**Exercise brief**
According to the article on Northern Kentucky University's student elections, how many people applied for the two open justice seats? Please answer in a few words.

**Extract provided**
-- Opening Marker --

On Nov. 15 and 16, Northern Kentucky University students will be selecting who will serve in the Student Government Association – or at least they should be.
Unfortunately, on a campus of more than 14,000, only 14 names will appear on a ballot designed for 15.
Fourteen students out of more than 14,000. That’s not even a percentage point. Fourteen people will not fill the already-understaffed senate, whose Web site currently shows only 24 senators in a 30-seat legislature.
Only one person applied for the two open justice seats.
Still, this appalling apathy is not an anomaly. It’s not even unusual.
The senate has been incomplete for almost a year and a half. SGA began last semester lacking 12 senators, two executive board members and a justice. This semester, the Senate still falls short by six.
NKU’s voter turnout rate gives even more disheartening news. A year ago, only 332 votes were cast during the November elections. While this figure doubled to more than 750 students in the presidential spring elections, it still comprises only six percent of the student body.

-- Closing Marker --

**Provided material**
-- Opening Marker --

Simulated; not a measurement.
{"formula": "Ca2HgOsO6", "space_group": "R3", "property": "orbital make-up of the electronic states", "method": {"name": "r²SCAN, with Löwdin's projections of the states", "program": "our DFT code", "known_error": "In our tests on 61 crystals, our DFT code and VASP agreed within 0.05 eV on a centre and 1 point on a share nine times in ten, but another choice of orbitals often changes a share by 10 to 60% of itself, and typically moves a centre by 0.1 eV, or by 0.3 for an early metal's d and 0.7 for a metal's p."}, "notes": ["Our DFT code projects the states on free atoms' orbitals, made orthogonal by Löwdin's method, and our own script averages over energy, so counts and shares are approximate.", "A shell's centre is the mean energy of the middle 80% of its filled states, over all its element's atoms, and its marks are the means around their 10% and 90% points. Its count includes its share of the bonds, so a formally empty shell has one too.", "What a shell has below the lowest energy that is counted, as in the 2s bands of N, O and F, is left out, so its count can be short.", "Energies are from the valence-band top, and states are counted down to −12 eV, or −17 for Hg 5d. A shell may have gaps between its marks, so its centre is a mean and needn't be a level. Weight in a distant band can pull a mark far out, and the centre too.", "The shares of the highest filled and the lowest empty state are means over any states that are degenerate with them. Those within 0.3 eV can differ, since a flatter band nearby can outweigh that state.", "The rest of the states lies in shells that aren't named, such as most elements' outer s, or in no orbital, as between the atoms. Most metals' empty p shells aren't projected on, so their neighbours' counts and shares take in part of that weight.", "The empty d shell of Ca is projected on for the shares, and not for the counts.", "The d shell of Ca is wide enough to take in part of the neighbours' states, so its weight in the filled states can be too high.", "These states are calculated without spin–orbit coupling, which would split Hg 5d and Os 5d.", "The remaining notes are on the crystal's structure and ground state.", "The magnetic orders were compared without spin–orbit coupling, which is strong on Os, and can change which is lowest.", "r²SCAN can choose the wrong magnetic order, or give one to a crystal that really has none."], "caution": "The crystal's structure or ground state is in some doubt; see the notes after the results.", "structure": {"cell": {"a": 5.698, "c": 15.478}, "sites": [["Ca", "3a", 0, 0, 0], ["Ca", "3a", 0, 0, 0.485], ["Hg", "3a", 0, 0, 0.2273], ["Os", "3a", 0, 0, 0.7991], ["O", "9b", 0, 0.2843, 0.7406], ["O", "9b", 0.0762, 0.6829, 0.5501]], "relaxed_in": "r²SCAN", "starting_structure": "a calculated one from the Alexandria database"}, "values": {"filled_shells": {"Hg 5d": {"electrons_per_atom": 9.8, "centre_eV": -6.51, "lower_mark_eV": -7.3, "upper_mark_eV": -4.2}, "Os 5d": {"electrons_per_atom": 5.0, "centre_eV": -5.35, "lower_mark_eV": -7.2, "upper_mark_eV": -0.2}, "O 2p": {"electrons_per_atom": 5.0, "centre_eV": -3.57, "lower_mark_eV": -6.6, "upper_mark_eV": -1.7}}, "shares_within_0.3_eV_of_the_valence_band_top_percent": {"O 2p": 46, "Os 5d": 43, "Ca 3d": 3, "Hg 5d": 1, "the rest": 8}, "shares_within_0.3_eV_of_the_conduction_band_bottom_percent": {"Os 5d": 46, "O 2p": 44, "Ca 3d": 3, "Hg 5d": 1, "the rest": 6}, "shares_of_the_highest_filled_state_percent": {"O 2p": 48, "Os 5d": 43, "Ca 3d": 3, "Hg 5d": 1, "the rest": 6}, "shares_of_the_lowest_empty_state_percent": {"Os 5d": 46, "O 2p": 42, "Ca 3d": 4, "Hg 5d": 1, "the rest": 8}}, "ground_state": {"method": "r²SCAN", "program": "our DFT code", "energy_above_hull_meV_per_atom": 47, "magnetic_order": "antiferromagnetic", "kind_of_order_is_decided_in_this_method": false}, "notes_on_the_results": {"notes": ["The remaining notes are on the crystal's structure and ground state.", "The magnetic order is undecided, since the states that were compared may fill their orbitals differently.", "In its magnetic order, a distortion strains the crystal by up to 0.7% and shifts atoms by up to 0.06 Å, which is averaged out in the structure that is given.", "Without a U, the gap in r²SCAN of a compound with moments on an open d shell can be several times too narrow."]}, "run_times": {"this_property": ["Our DFT code, r²SCAN single point with density of states, 2 runs (20 atoms, 100 k-points, 630-point k-mesh for the density of states, spin-polarised): 3.6 to 4.6 min each on 16 vCPUs.", "Of these, the runs added for the analysis of the shells (methods run: r²SCAN) used 73 vCPU-minutes.", "Of these, the runs added for the analysis of the band edges (methods run: r²SCAN) used 58 vCPU-minutes.", "A calculation may also rest on runs that weren't added for it."]}}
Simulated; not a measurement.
{"formula": "YbAc2Mg", "space_group": "Fm-3m", "property": "orbital make-up of the electronic states", "method": {"name": "r²SCAN, with Löwdin's projections of the states", "program": "our DFT code", "known_error": "In our tests on 61 crystals, our DFT code and VASP agreed within 0.05 eV on a centre and 1 point on a share nine times in ten, but another choice of orbitals often changes a share by 10 to 60% of itself, and typically moves a centre by 0.1 eV, or by 0.3 for an early metal's d and 0.7 for a metal's p."}, "notes": ["Our DFT code projects the states on free atoms' orbitals, made orthogonal by Löwdin's method, and our own script averages over energy, so counts and shares are approximate.", "A shell's centre is the mean energy of the middle 80% of its filled states, over all its element's atoms, and its marks are the means around their 10% and 90% points. Its count includes its share of the bonds, so a formally empty shell has one too.", "Energies are from the Fermi level, and states are counted down to −12 eV, or −17 for Yb 5d and Ac 6d. A shell may have gaps between its marks, so its centre is a mean and needn't be a level. Weight in a distant band can pull a mark far out, and the centre too.", "Densities of states are of both spins, and are converged to about 5%, except beside narrow peaks and in dips. Those at the Fermi level are averaged over about 0.1 eV, so beside a steep edge they take in its tail.", "The rest of the states lies in shells that aren't named, such as most elements' outer s, or in no orbital, as between the atoms. Most metals' empty p shells aren't projected on, so their neighbours' counts and shares take in part of that weight.", "The d shells of Yb and Ac are wide enough to take in part of the neighbours' states, so their weight in the filled states and at the Fermi level can be too high.", "The f shell of Ac is empty in the free atom, so its count is mixed in from other states, and its weight in the filled states and at the Fermi level depends much on the projection.", "These states are calculated without spin–orbit coupling, which would split Yb 4f.", "The remaining notes are on the crystal's structure and ground state.", "r²SCAN binds trivalent Yb too weakly, by about 0.6 eV for each Yb atom beyond its usual error, and divalent YbCl₂ by 0.4, in our tests against measurement. It also puts Yb's filled 4f levels too high, which narrows the gap of a compound of divalent Yb or closes it."], "caution": "The crystal's structure or ground state is in some doubt; see the notes after the results.", "structure": {"cell": {"a": 8.416}, "sites": [["Yb", "4a", 0, 0, 0], ["Ac", "8c", 0.25, 0.25, 0.25], ["Mg", "4b", 0.5, 0.5, 0.5]], "relaxed_in": "r²SCAN", "starting_structure": "a calculated one from the Alexandria database"}, "values": {"filled_shells": {"Yb 5d": {"electrons_per_atom": 1.7, "centre_eV": -1.45, "lower_mark_eV": -10.2, "upper_mark_eV": -0.3}, "Yb 4f": {"electrons_per_atom": 13.8, "centre_eV": -0.4, "lower_mark_eV": -0.5, "upper_mark_eV": -0.3}, "Ac 6d": {"electrons_per_atom": 2.5, "centre_eV": -1.1, "lower_mark_eV": -2.6, "upper_mark_eV": -0.3}, "Ac 5f": {"electrons_per_atom": 0.2, "centre_eV": -0.85, "lower_mark_eV": -2.3, "upper_mark_eV": -0.2}}, "states_at_the_fermi_level_per_eV_per_atom": 0.73, "mean_states_per_eV_per_atom_in_ranges_from_the_fermi_level": {"−1.5 to 0 eV": 3.31, "−0.3 to 0 eV": 1.22, "0 to 0.3 eV": 0.66, "0 to 1.5 eV": 1.12}, "shares_at_the_fermi_level_percent": {"Ac 6d": 51, "Yb 5d": 18, "Yb 4f": 13, "Ac 5f": 8, "the rest": 10}, "states_at_the_fermi_level_per_eV_per_atom_of_its_element": {"Yb 5d": 0.52, "Yb 4f": 0.39, "Ac 6d": 0.75, "Ac 5f": 0.12}}, "ground_state": {"method": "r²SCAN", "program": "our DFT code", "energy_above_hull_meV_per_atom": 0, "magnetic_order": "none"}, "notes_on_the_results": {"notes": ["Within 1.5 eV of the Fermi level the density of states, per eV and atom and averaged over about 0.1 eV, is highest (17.15) at −0.40 eV. It stays above half of that from −0.53 to −0.33 eV. Within 1.5 eV of the Fermi level it is lowest (0.42) at the lower end of that range.", "The remaining notes are on the crystal's structure and ground state.", "By learned potentials' estimate, a mixture with YbAc₉ (structure by analogy, space group Amm2), which is not calculated here, lies about 6 meV per atom below the lowest calculated mixture of competing phases. That is too little for an estimate to count, so the energy above the hull may be too low. The estimate rests on a structure that a learned potential relaxed, and DFT didn't.", "Spin–orbit coupling takes the ground state's density of states at the Fermi level from 0.73 to 1.18 per eV per atom. So large a change may come from a sharp peak, and is then unreliable."]}, "run_times": {"this_property": ["Our DFT code, r²SCAN single point with density of states (4 atoms, 7×7×7 k-mesh, 14×14×14 k-mesh for the density of states): 36 s on 4 vCPUs (Intel Xeon)."]}}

-- Closing Marker --

**Exercise output**
Only one person.